ACTIVITY –
Using the provided text on splitting a Java filename, please explain in one to three sentences why the regular expression splits "test.cool.awesome.txt" into only two tokens.

START PROVIDED TEXT

[java] Java: splitting the filename into a base and extension

Is there a better way to get file basename and extension than something like

File f = ...
String name = f.getName();
int dot = name.lastIndexOf('.');
String base = (dot == -1) ? name : name.substring(0, dot);
String extension = (dot == -1) ? "" : name.substring(dot+1);

This question is related to java file

The answer is


I know others have mentioned String.split, but here is a variant that only yields two tokens (the base and the extension):

String[] tokens = fileName.split("\\.(?=[^\\.]+$)");

For example:

"test.cool.awesome.txt".split("\\.(?=[^\\.]+$)");

Yields:

["test.cool.awesome", "txt"]

The regular expression tells Java to split on any period that is followed by any number of non-periods, followed by the end of input. There is only one period that matches this definition (namely, the last period).

END PROVIDED TEXT
START LISTED RECORDS

Relaxed surfaces of TiHf2O6 (Pbcn)

Miller indices refer to the conventional cell with roughly a = 14.5 Å, b = 5.6 Å, c = 5.1 Å. A slab's termination, or an adsorbate's site, needn't be the most stable one. Unless it was free, the lattice is the bulk crystal's, which may come from another functional.

A (312) slab (40 Hf, 120 O and 20 Ti atoms), relaxed in r2SCAN+rVV10:
180
Lattice="12.1914 0 0 -2.929 16.0295 0 0 0 25.5761" pbc="T T F"
O 4.326 8.321 7.309
O -0.673 13.456 7.477
O 9.335 2.737 7.579
O 9.055 5.586 7.794
O 4.353 11.392 7.843
O 2.306 13.98 7.908
O 2.247 0.551 7.961
O 7.785 8.262 8.104
Hf 3.133 9.709 8.136
O 1.41 8.699 8.218
O 0.701 3.15 8.303
O 6.464 3.411 8.276
Ti 8.203 4.025 8.272
Hf 5.773 7.519 8.388
Ti 0.81 13.018 8.376
Hf 10.913 2.169 8.605
O 9.284 10.879 8.56
Hf -1.579 14.923 8.59
O 7.014 0.346 8.733
O 8.713 13.98 8.696
O 1.801 11.39 8.774
O 1.729 5.943 8.914
Hf 9.461 7.14 8.953
O 12.082 0.583 9.145
Hf 2.446 2.119 9.125
Hf 7.589 10.076 9.058
Ti 4.946 12.519 9.085
Hf 2.346 15.578 9.111
O 6.861 5.987 9.207
O -0.766 6.332 9.159
Ti 0.307 4.745 9.256
O 4.423 1.395 9.354
O -1.395 8.747 9.357
O 6.65 11.865 9.396
O 5.809 14.228 9.438
O 5.735 9.084 9.497
O 0.46 14.525 9.491
O 3.639 3.874 9.562
O 10.859 3.773 9.691
Hf 0.537 7.878 9.728
O 4.342 6.819 9.823
Hf 5.695 2.889 10.025
Ti 7.74 13.466 10.045
O 9.66 1.455 10.097
O 8.204 3.983 10.125
O 3.183 9.538 10.101
Hf -1.759 10.634 10.132
O -0.31 12.138 10.058
Ti 3.002 5.532 10.227
Hf 5.269 16.024 10.267
O 4 12.13 10.562
O -1.737 14.761 10.605
O 8.399 9.514 10.718
O 1.887 1.427 10.846
O 1.192 4.364 10.806
O 8.983 6.662 10.786
Hf 1.894 11.154 10.812
O 3.217 15.024 10.828
O 8.961 12.264 10.928
Ti 7.176 5.772 10.976
O 0.487 9.659 10.994
O 7.04 1.694 11.131
Hf -0.058 0.403 11.195
O 1.969 7.123 11.159
Hf 4.507 8.439 11.188
Ti -0.257 13.763 11.244
O 7.723 15.041 11.191
O 5.814 4.5 11.298
Hf 9.61 3.246 11.38
O 6.394 7.367 11.624
O 1.518 12.932 11.745
O 11.518 2.222 11.879
O 5.711 9.926 11.917
O 4.383 2.384 12.016
O -0.881 7.47 11.992
O 0.679 15.24 12.029
O 10.812 4.722 12.086
O 6.498 12.984 12.109
O 3.34 5.296 12.168
O -1.857 10.39 12.197
Hf 4.962 11.736 12.435
O 5.425 15.714 12.351
O 8.301 5.031 12.52
Ti 9.996 6.356 12.548
Hf 7.5 8.961 12.5
O 3.107 10.652 12.467
Ti 2.499 14.488 12.519
Hf 3.013 1.054 12.634
Hf 0.413 3.826 12.641
O -1.074 12.987 12.681
O 1.074 0.055 12.895
Hf -0.413 9.216 12.935
Hf 9.178 11.989 12.943
Ti 2.196 6.687 13.028
Hf 7.229 1.307 13.141
O 9.085 2.39 13.109
Hf 4.691 4.082 13.076
O 3.89 8.011 13.056
Ti 6.763 14.584 13.057
O 3.837 13.358 13.225
O 1.857 2.653 13.379
O 8.851 7.747 13.408
O 5.693 0.059 13.467
O 1.379 8.32 13.49
O 8.584 13.831 13.547
O 0.881 5.573 13.584
O 7.808 10.658 13.56
O 6.481 3.116 13.659
O 0.673 10.821 13.697
O 10.673 0.11 13.831
O 5.798 5.676 13.952
Hf 2.581 9.797 14.196
O 6.377 8.543 14.278
Ti -2.672 15.309 14.332
Hf 7.685 4.603 14.388
O 10.222 5.919 14.417
O 5.152 11.349 14.445
Hf 0.058 12.639 14.381
O 1.539 14.031 14.385
O 3.231 0.778 14.648
O -0.487 3.383 14.582
Ti 5.015 7.27 14.6
O -1.887 11.615 14.73
O 6.046 14.047 14.748
Hf 10.297 1.888 14.764
O 3.208 6.38 14.79
O -1.192 8.679 14.77
O 3.792 3.529 14.858
O 8.191 0.912 15.014
O -1.192 14.311 14.971
Ti 9.189 7.511 15.349
Hf 3.994 13.048 15.309
Hf 1.759 2.409 15.444
O 0.31 0.904 15.518
O 9.009 3.505 15.475
O 3.987 9.059 15.452
O 2.531 11.587 15.479
Ti 1.522 15.605 15.531
Hf 6.496 10.153 15.551
Hf -0.537 5.164 15.848
O 7.85 6.224 15.754
O 1.332 9.269 15.885
O 8.552 9.169 16.014
O 6.456 3.958 16.079
O 8.803 14.547 16.085
O 3.454 14.843 16.138
O 5.542 1.177 16.18
O 1.395 4.296 16.219
O 7.768 11.648 16.222
Ti -0.307 8.298 16.32
O 0.766 6.71 16.417
O 5.33 7.056 16.37
O 0.109 12.46 16.431
Ti 7.245 0.523 16.492
Hf 4.602 2.967 16.518
Hf 9.745 10.923 16.451
Hf 6.917 13.494 16.465
Hf 2.731 5.903 16.623
O 10.462 7.1 16.662
O 10.39 1.652 16.802
O 5.178 12.696 16.843
O 0.549 15.092 16.88
O 2.908 2.163 17.016
Hf 1.279 10.873 16.972
Hf -1.35 14.149 16.986
Ti 11.381 0.025 17.2
Hf 6.419 5.524 17.188
Ti 3.989 9.017 17.304
O 5.727 9.631 17.3
O -0.701 9.892 17.273
Hf 9.058 3.334 17.44
O 10.781 4.343 17.358
O 4.406 4.78 17.473
O -2.247 12.491 17.615
O 7.839 1.65 17.733
O 6.956 15.092 17.668
O 3.137 7.457 17.782
O 2.856 10.306 17.998
O -2.256 15.616 18.099
O 7.866 4.721 18.267

A (411) slab (32 Hf, 96 O and 16 Ti atoms), relaxed in r2SCAN+rVV10:
144
Lattice="7.514 0 0 -1.327 20.8121 0 0 0 25.9304" pbc="T T F"
O 0.586 17.722 7.575
O 2.792 20.404 7.756
O 5.998 20.587 7.932
O 0.628 2.644 8.257
O 0.675 14.007 8.382
Ti 0.631 15.863 8.414
O 3.346 6.641 8.512
Hf 2.234 18.607 8.463
O 5.378 2.606 8.638
O 0.21 5.52 8.58
O 6.193 16.434 8.638
O 2.433 16.383 8.723
Hf -1.122 18.51 8.668
Hf 5.554 0.514 8.765
Hf 1.241 0.876 9.02
Ti 7.047 3.89 9.005
O 1.34 8.764 9.197
O 4.427 18.966 9.22
O 0.549 19.622 9.21
O 4.754 9.141 9.253
O 6.388 12.066 9.274
Hf 1.611 6.724 9.472
O 2.945 1.877 9.566
Ti 3.861 3.566 9.623
O 3.661 11.757 9.571
O 5.251 4.913 9.84
Hf 4.792 7.085 9.82
Hf 2.95 9.896 9.859
Ti 0.482 12.968 9.905
Hf -0.581 9.894 10.01
O 1.096 11.204 9.977
O 7.203 1.065 10.188
O 2.465 4.682 10.181
O 4.449 14.52 10.226
O 0.494 15.834 10.21
O 6.625 7.887 10.35
Ti 4.957 12.646 10.382
O 2.315 18.309 10.418
O 4.714 0.165 10.634
O -1.015 18.091 10.648
Hf 5.95 15.799 10.662
O -0.094 3.826 10.807
O 3.219 7.606 10.903
Hf 2.532 15.792 10.851
O 1.914 13.813 11.057
O 1.892 0.183 11.282
O 4.235 3.038 11.311
O 5.662 10.851 11.279
O -0.807 13.659 11.273
O 4.28 16.899 11.293
O 0.909 6.412 11.425
Hf 4.112 18.942 11.388
Ti 3.46 1.22 11.48
Hf 0.7 18.855 11.497
O 3.033 10.039 11.84
O 0.26 9.427 11.882
Ti 0.192 1.191 12.02
Hf 5.762 4.341 12.01
O 5.387 6.388 12.035
Hf 1.582 4.532 12.078
O 5.544 20.229 12.12
O 1.365 16.926 12.196
O 1.65 2.468 12.402
O 4.39 12.641 12.359
Hf -0.395 7.547 12.47
O 6.34 2.22 12.603
O 2.455 19.523 12.619
O 6.311 15.914 12.717
Ti 4.729 10.586 12.842
O 0.93 12.005 12.945
O 3.193 15.221 12.877
Hf 3.619 7.504 12.961
O 5.257 8.807 12.986
Hf 2.568 13.308 12.97
O 2.994 5.591 13.054
Ti 1.458 10.226 13.088
O -0.124 4.898 13.214
O 3.732 1.289 13.311
O -0.153 18.592 13.328
Hf 6.582 13.265 13.46
O 4.537 18.344 13.528
O 1.797 8.171 13.571
O 4.822 3.886 13.734
O 0.643 0.583 13.811
O 0.8 14.424 13.895
Hf 4.605 16.281 13.853
Hf 0.425 16.471 13.921
Ti 5.995 19.621 13.91
O 5.927 11.385 14.048
O 3.154 10.773 14.09
Hf 5.487 1.957 14.433
Hf 2.075 1.87 14.543
O 5.278 14.401 14.506
Ti 2.727 19.592 14.451
O 1.907 3.913 14.637
O 1.952 17.774 14.62
O 4.295 20.629 14.649
O 6.994 7.153 14.658
O 0.525 9.961 14.651
O 4.273 6.999 14.874
O 2.968 13.206 15.028
Hf 3.655 5.02 15.08
O 6.281 16.986 15.124
O 7.202 2.721 15.283
Hf 0.237 5.013 15.268
O 1.473 20.647 15.296
O 3.872 2.504 15.513
Ti 1.23 8.166 15.548
O -0.438 12.926 15.58
O 5.693 4.978 15.721
O 1.738 6.292 15.704
O 3.722 16.13 15.749
O -1.016 19.747 15.742
Hf 6.768 10.919 15.92
Ti 5.705 7.844 16.026
O 5.091 9.608 15.953
Hf 3.237 10.916 16.071
Hf 1.395 13.727 16.11
O 0.936 15.899 16.09
Ti 2.326 17.246 16.308
O 2.526 9.055 16.359
O 3.242 18.935 16.364
Hf 4.576 14.088 16.458
O 5.638 1.19 16.72
O 1.76 1.846 16.71
O -0.201 8.746 16.656
O 1.433 11.671 16.678
O 4.847 12.048 16.734
Ti -0.86 16.922 16.925
Hf 4.946 19.936 16.911
O 3.754 4.429 17.207
Hf 0.633 20.298 17.165
Hf 7.309 2.302 17.263
O -0.006 4.378 17.292
O 0.809 18.206 17.292
O 2.841 14.171 17.419
O 5.977 15.292 17.351
Hf 3.953 2.206 17.467
Ti 5.556 4.949 17.516
O 5.512 6.805 17.548
O 5.559 18.168 17.673
O 0.189 0.225 17.999
O 3.395 0.408 18.174
O 5.601 3.09 18.356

END LISTED RECORDS

WORKED SOLUTION –
The regular expression tells Java to split on any period that is followed by any number of non-periods and then the end of input. Only the last period matches this definition, so the filename is split once, yielding "test.cool.awesome" and "txt".